Re: Need help with a string parsing problem

2004-01-22 Thread Andy Turner
On Wed, Jan 21, 2004 at 10:39:09PM -0600, Ken Williams wrote:
> This is probably because 5.6 expands the whole for(...) list in 
> advance, but 5.8 evaluates it lazily.

Ah, but I'm using stock Perl on Panther, which is 5.8.1-RC3.  It also
happens on my Debian Unstable box which is running 5.8.2.

> In any case, it's always a little risky to use $1 and friends more than 
> 1 statement after the regex they come from.  Too many things clobber 
> 'em at a distance.

Yeah, that's my feeling.  And if the code ever becomes more complex then
their meaning can become pretty obscure.

Assignment ▸ According to the message above about a string parsing problem, which version of Perl is the Debian Unstable box running?

Given data ▸
Within ML-HSE06 + spin-orbit coupling, In0.1875Al0.8125N/In0.125Al0.3125Ga0.5625N on GaN(0001) (remark: this method failed a lab check) is found to have a hole barrier from the first layer into the second of -0.2 eV.
the interface of InGaAs (In fraction 0.875) with InGaP (In fraction 0.6875), strained to In0.5625Ga0.4375As (001) was studied in ML-HSE06 + spin-orbit coupling (remark: this method failed a lab check), where its hole barrier from the first layer into the second equals 0.4 eV.
Within ML-HSE06 + spin-orbit coupling, the interface of In0.0625Al0.0625Ga0.875P with Al0.1875Ga0.8125P0.875Sb0.125, strained to GaP (001) (remark: this method failed a lab check) is found to have a hole barrier from the first layer into the second of -0.4 eV.
the interface of In0.0625Al0.25Ga0.6875N with MgZnO (Mg fraction 0.375), strained to In0.3125Al0.6875N (0001) was studied in ML-HSE06 + spin-orbit coupling (remark: this method failed a lab check), where its hole barrier from the first layer into the second equals 0.2 eV.
Within ML-HSE06 + spin-orbit coupling, Zn0.1875Cd0.8125S0.625Se0.375/Hg0.3125Zn0.6875S0.6875Se0.3125 on AlAs(001) (remark: this method failed a lab check) is found to have a hole barrier from the first layer into the second of -0.1 eV.
Within ML-HSE06 + spin-orbit coupling, In0.75Al0.25As/In0.3125Ga0.6875As0.1875Sb0.8125 on InAs(001) (remark: this method failed a lab check) is found to have a hole barrier from the first layer into the second of -0.7 eV.
the interface of AlAsSb (Sb fraction 0.75) with In0.0625Ga0.9375As0.25Sb0.75, strained to GaSb (110) was studied in ML-HSE06 + spin-orbit coupling (remark: this method failed a lab check), where its hole barrier from the first layer into the second equals -0.5 eV.
Within ML-HSE06 + spin-orbit coupling, the interface of HgCdS (Hg fraction 0.1875) with InAsP (P fraction 0.75), strained to InAs (001) (remark: this method failed a lab check) is found to have a hole barrier from the first layer into the second of -0.7 eV.
Within ML-HSE06 + spin-orbit coupling, the interface of AlAs with SiGe (Ge fraction 0.0625), strained to GaAs0.6875P0.3125 (110) (remark: this method failed a lab check) is found to have a hole barrier from the first layer into the second of -0.4 eV.
the interface of AlP with HgZnSe (Hg fraction 0.0625), strained to In0.27Ga0.73As (001) was studied in ML-HSE06 + spin-orbit coupling (remark: this method failed a lab check), where its hole barrier from the first layer into the second equals 0.1 eV.
Within ML-HSE06 + spin-orbit coupling, the interface of ZnTe with Al0.375Ga0.625As0.375Sb0.625, strained to InAs (001) (remark: this method failed a lab check) is found to have a hole barrier from the first layer into the second of -0.5 eV.
Within ML-HSE06 + spin-orbit coupling, In0.3125Al0.6875As0.6875Sb0.3125/In0.375Al0.625As0.1875Sb0.8125 on GaSb(001) (remark: this method failed a lab check) is found to have a hole barrier from the first layer into the second of -0.3 eV.
the interface of InGaAs (In fraction 0.875) with In0.1875Al0.8125As0.5Sb0.5, strained to GaSb (001) was studied in ML-HSE06 + spin-orbit coupling (remark: this method failed a lab check), where its hole barrier from the first layer into the second equals 0.0 eV.
In0.5625Ga0.4375As/Zn0.5625Cd0.3125Mg0.125S0.3125Se0.4375Te0.25 on InP(001) was studied in ML-HSE06 + spin-orbit coupling (remark: this method failed a lab check), where its hole barrier from the first layer into the second equals 0.7 eV.
Within ML-HSE06 + spin-orbit coupling, In0.1875Ga0.8125P0.1875Sb0.8125/Cd0.6875Mg0.3125S on ZnSe0.5Te0.5(001) (remark: this method failed a lab check) is found to have a hole barrier from the first layer into the second of 2.3 eV.
the interface of Ge with SiGe (Ge fraction 0.15625), strained to Si (001) was studied in ML-HSE06 + spin-orbit coupling (remark: this method failed a lab check), where its hole barrier from the first layer into the second equals 0.9 eV.
Within ML-HSE06 + spin-orbit coupling, InAs0.75P0.25/In0.625Al0.375P on GaAs(001) (remark: this method failed a lab check) is found to have a hole barrier from the first layer into the second of 0.8 eV.
the interface of InAlAs (In fraction 0.1875) with GaAsSb (Sb fraction 0.1875), strained to In0.1875Ga0.8125P (001) was studied in ML-HSE06 + spin-orbit coupling (remark: this method failed a lab check), where its hole barrier from the first layer into the second equals -0.7 eV.
the interface of In0.3125Ga0.6875As0.75Sb0.25 with InAlAs (In fraction 0.125), strained to InP (001) was studied in ML-HSE06 + spin-orbit coupling (remark: this method failed a lab check), where its hole barrier from the first layer into the second equals 0.6 eV.
Within ML-HSE06 + spin-orbit coupling, the interface of AlGaSb (Al fraction 0.4375) with InAlSb (In fraction 0.1875), strained to InP (110) (remark: this method failed a lab check) is found to have a hole barrier from the first layer into the second of 0.1 eV.
the interface of Al0.5Ga0.5As0.25Sb0.75 with In0.125Al0.1875Ga0.6875Sb, strained to GaSb (001) was studied in ML-HSE06 + spin-orbit coupling (remark: this method failed a lab check), where its hole barrier from the first layer into the second equals -0.2 eV.
the interface of InAsP (P fraction 0.625) with AlAs, strained to GaAs (001) was studied in ML-HSE06 + spin-orbit coupling (remark: this method failed a lab check), where its hole barrier from the first layer into the second equals 0.5 eV.
Within ML-HSE06 + spin-orbit coupling, the interface of InAs with InGaP (In fraction 0.5625), strained to In0.875Al0.125As (001) (remark: this method failed a lab check) is found to have a hole barrier from the first layer into the second of 0.2 eV.
the interface of GaSb with InAlAs (In fraction 0.1875), strained to In0.1875Al0.8125As (001) was studied in ML-HSE06 + spin-orbit coupling (remark: this method failed a lab check), where its hole barrier from the first layer into the second equals 1.5 eV.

Exercise solution ▸ Perl 5.8.2.